Beginning next year, the number of students allowed to live off campus will be calculated annually based on a variety of factors including the number of students abroad, retention rate, number of transfer students and size of the first-year class. However, neither McLoughlin nor Millard anticipate the number dropping below 200 seniors in the next several years, indicating no major changes to the size of the program.

“People get nervous when they hear that [we’ll start using an adaptive number approach] because we’re adding 200 new beds to our ecosystem, and the direct translation that sometimes people make is that we’re reducing the off-campus count by 200. That is not in our plan. We want seniors to have the opportunity to live off-campus,” Millard said.

Over the past decade, the number of students allowed to live off-campus through the lottery system has remained at about 250 seniors per year, a number established by Colgate’s 15th President Rebecca Chopp.

Millard explained that people often ask her why more students aren’t approved when Hamilton has a larger capacity for students than is utilized. She explained that this number is based on the necessity to fill Colgate housing.
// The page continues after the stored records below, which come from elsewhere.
First-principles data

Fe9 La1 Si4 (I4/mcm, tetragonal) by r2SCAN => D<sub>calc</sub> 6.61 g/cm3, decomposition energy (negative if stable) 33 meV atom⁻¹, cohesive energy 4.90 eV atom⁻¹, Fermi-level density of states 0.67 per eV per atom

Calculations on Zr$_4$CuGa(101) surface [P4/mcc, #124] (slab thickness = 6.1 Å) with HSEsol yield an electron work function of 3.60 eV.
Calculations on ruthenium(0001) surface [R$\bar{3}$m, #166] (slab thickness = 4.3 Å) with rev-vdW-DF2 yield an electron work function of 5.27 eV. Measurements on Ru (P63/mmc) find a work function of 5.52 eV (single crystal, (0001) face, photoemission).
Calculations on the (010) surface of Nb2WRuO8 [Cmmm] (6.9 Å film) with PBEsol yield an electron work function of 5.15 eV.
Calculations on a (10$\bar{1}$1) surface slab of Pt$_2$PdIn$_4$ (~7 Å thick, indexed on the ordered crystal's axes, outermost In replaced by Ga) with r2SCAN-L yield an electron work function of 4.37 eV.
With LDA, we obtain for a 2D sheet of TaPtS$_2$Se$_2$ (remark: doubtful) an electron work function of 4.98 eV.
Calculations on YIrSi(010) surface [Pnma, #62] (slab thickness = 6.3 Å) with TASK yield an electron work function of 3.59 eV.
With PBEsol, we obtain for Sb at the Zr position in a sheet of ZrNbSe$_4$ (1/6 substitution) an electron work function of 5.30 eV.
Calculations on Ti$_4$NbGa$_3$(100) surface [I4/mmm, #139] (slab thickness = 10.9 Å) with r2SCAN yield an electron work function of 4.55 eV.
With sX-LDA, we obtain for a neutral vacant S site (site 1 of 3) in a sheet of MnNb$_2$S$_6$ (27 atoms/cell) (remark: not the ground state; doubtful: this k-mesh is coarse for a metal) an electron work function of 5.72 eV.
With SG4, we obtain for a (001) film of Ca3Ni4In4 (about 8 Å thick (on the ordered crystal's own axes), with Tl for the outermost In) an electron work function of 3.94 eV.
With r2SCAN, we obtain for the (010) surface of Nb2W2Mo [Fmm2] (4.5 Å film) an electron work function of 4.53 eV.
With HSE06, we obtain for ZrTi$_4$Ir(010) surface [C2/m, #12] (slab thickness = 9.0 Å) an electron work function of 4.16 eV.
With WC, we obtain for WRu$_2$(001) surface [I4$_1$/amd, #141] (slab thickness = 5.9 Å) an electron work function of 4.65 eV.
With r2SCAN, we obtain for Co$_2$Cu$_3$Al$_2$(11$\bar{2}$0) surface [R3m, #160] (slab thickness = 3.9 Å) an electron work function of 4.50 eV.
Calculations on Ni$_6$SnTe$_2$(100) surface [I4mm, #107] (slab thickness = 3.7 Å) with optB88-vdW yield an electron work function of 4.69 eV.
Calculations on La$_2$Ni$_3$Ge(11$\bar{2}$0) surface [P$\bar{6}$m2, #187] (slab thickness = 6.1 Å) with HISS yield an electron work function of 3.41 eV.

The loss of approximately 250 students each year can be absorbed by the system, but generally not more than that.

However, while off-campus numbers won’t change dramatically, students can anticipate a few other changes to the housing system. Starting next year, students will be required to have a minimum GPA of 2.8 in order to live off-campus, based on the requirement for students to study abroad. Colgate will also administer a more thorough conduct review before allowing students to enter the lottery system.

McLoughlin feels that this is an important addition to the screening process.

“My obligation as dean is to deliver the strongest students to [the community], and students who have the skills and inclination to be good neighbors,” he said.

Colgate has faced some challenges with students off-campus this year. A letter was sent to McLoughlin on January 22 regarding behavior of Colgate students in the Village of Hamilton.

“Recently the Village Board of Trustees has become aware of, and concerned with disruptive, dangerous and unlawful activities occurring at some boarding houses within the Village of Hamilton,” the letter opened.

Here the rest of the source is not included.